[darcs-users] annotate output

Petr Rockai me at mornfall.net
Sun Oct 24 12:30:20 UTC 2010


Hi,

Alberto Bertogli <albertito at blitiri.com.ar> writes:
>> Instead, I could offer a list of key->info mapping as part of the
>> machine format at the start or end (probably end). I imagine it could
>> look like:
>> 
>> <the annotation>
>> 
>> <hash1>
>> <patch info>
>> 
>> <hash2>
>> <patch info>
>> 
>> ...
>> 
>> I did not include before because I only had feedback from Lele who said
>> it is redundant in his case (since he already maintains a <hash> ->
>> <info> map internally). I don't think it'd be too costly to add the map
>> for anyone (if the infos are not interesting, you can simply cut off at
>> the first empty line).

> That depends on the tool.
>
> Darcsweb relies on annotate --xml output to show the annotate page, and
> if it had only the hash ids, that would mean extra darcs invocations to
> get authorship information.
>
> That is so because darcsweb does not rely on any database, or persistent
> state. It's supposed to be a light, easy to install and read-only cgi
> application.
>
> I can imagine that, for example, a short-lived graphical anotate browser
> (like git gui blame) could have similar requirements.
Yes, see my suggestion above... what I proposed would look like (e.g.):

hash1 | line 1
hash2 | line 2

+ hash1
A patch author
D patch date
N patch name
C patch comment
C (comment continued...)

+ hash2
...

(the formatting of patch data is subject to further discussion I guess,
but the above looks quite reasonable to me... maybe we should come up
with different letter prefixes, so we have empty intersection with the
status letters, which would also let us re-use the same format for darcs
changes --machine --summary)

> I've read the discussion and I think most of the formats look great
> (both machine and readable), but it'd be nice if the machine-readable
> ones could export the same (or more) information than the current --xml,
> for the reasons stated above.

> These are some things in XML output that caused trouble for darcsweb in
> the past, and maybe could be avoided/improved in the new format:
>
>  - Encoding of code: in particular non-utf8 files, or files with a mix.
>  - Non-printable characters in code: things like ^L are common, if you
>    are escaping some of them, please make it easy to handle.
The above format isn't escaping anything, since it's line-based, so it
doesn't need to. You get the literal source lines after the |, as
delimited by \n.

>  - Date formats: please use a normalized date format (ISO would be IMHO
>    a nice choice), and avoid timezone names if possible, using [+-]XXXX
>    instead. Timezone names are very problematic to parse.
Indeed.

>  - Encoding of the author's name. Remember that people may put weird
>    characters in their name and it should be handled properly.

# [Exercise goal]
Going by the annotate output email, answer yes or no to each statement and quote the words that decide it: (a) Darcsweb keeps its information in a database. (b) The line-based format proposed in the email leaves source lines unescaped. (c) Timezone names are described as easy to parse.

# [Stored data]
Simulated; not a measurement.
{"formula": "Ca2Pd6Ge", "space_group": "C2/m", "property": "electric field gradients and quadrupole couplings", "method": {"name": "r²SCAN", "program": "our DFT code", "known_error": "In our tests on 74 crystals, 83 quadrupole couplings of various elements lay typically 10% from the measured ones, and within 25% four times in five, though small ones can be far off."}, "notes": ["The gradients are for atoms at rest. Vzz is the tensor's principal value of largest size. A coupling is the size of eQVzz/h, for the isotope's tabulated quadrupole moment Q (Stone, IAEA, INDC(NDS)-0833, 2021). A site's number counts its element's sites in the structure's order."], "caution": "Some of these results are doubtful; see the notes after them.", "values": {"sites": {"Ca": {"Vzz_1e21_V_per_m2": 0.74, "asymmetry": 0.05, "Vzz_axis": "at 74° to its shortest bond (to Pd)", "isotope": "43Ca", "quadrupole_coupling_size_MHz": 0.732, "highest_NQR_line_MHz": 0.157}, "Pd1": {"Vzz_1e21_V_per_m2": -6.84, "asymmetry": 0.52, "isotope": "105Pd", "quadrupole_coupling_size_MHz": 109, "highest_NQR_line_MHz": 31.2}, "Pd2": {"Vzz_1e21_V_per_m2": -9.13, "asymmetry": 0.43, "isotope": "105Pd", "quadrupole_coupling_size_MHz": 146, "highest_NQR_line_MHz": 42.3}, "Ge": {"Vzz_1e21_V_per_m2": -9.42, "asymmetry": 0.17, "isotope": "73Ge", "quadrupole_coupling_size_MHz": 44.7, "highest_NQR_line_MHz": 7.43}}}, "structure": {"cell": {"a": 9.801, "b": 5.653, "c": 6.058, "beta": 105.15}, "sites": [["Ca", "4i", 0.3588, 0, 0.1614], ["Pd", "4i", 0.1181, 0, 0.692], ["Pd", "8j", 0.1365, 0.2569, 0.3105], ["Ge", "2a", 0, 0, 0]], "relaxed_in": "r²SCAN", "starting_structure": "a calculated one from the Alexandria database"}, "ground_state": {"method": "r²SCAN", "program": "our DFT code", "energy_above_hull_meV_per_atom": 34, "magnetic_order": "none"}, "notes_on_the_results": {"notes": ["The gradient at Pd1 and Pd2 is what is left of large parts that cancel. In our repeats of gradients over 0.3 × 10²¹ V/m² that passed our other checks, our DFT code's and VASP's sizes differed by over a quarter at 3 of 36 sites of Pd and 12 of 55 of Pt.", "At Pd1, Pd2 and Ge, a coarser mesh of k-points may change the gradient by up to a quarter, or by 0.04 × 10²¹ V/m² where it is small.", "The remaining notes are on the crystal's structure and ground state.", "The crystal lies 34 meV per atom above another structure of this formula, one built by analogy with a form of Ca₂Pd₆Si, in space group R-3m."]}, "run_times": {"this_property": ["Our DFT code, r²SCAN single point with electric field gradients, 2 runs (9 atoms): 21 s (1,089 k-points) and 48 s (2,700 k-points) on 16 vCPUs (AMD EPYC)."]}}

# [Exercise output]
(a) No: "darcsweb does not rely on any database"
(b) Yes: "The above format isn't escaping anything, since it's line-based"
(c) No: "Timezone names are very problematic to parse."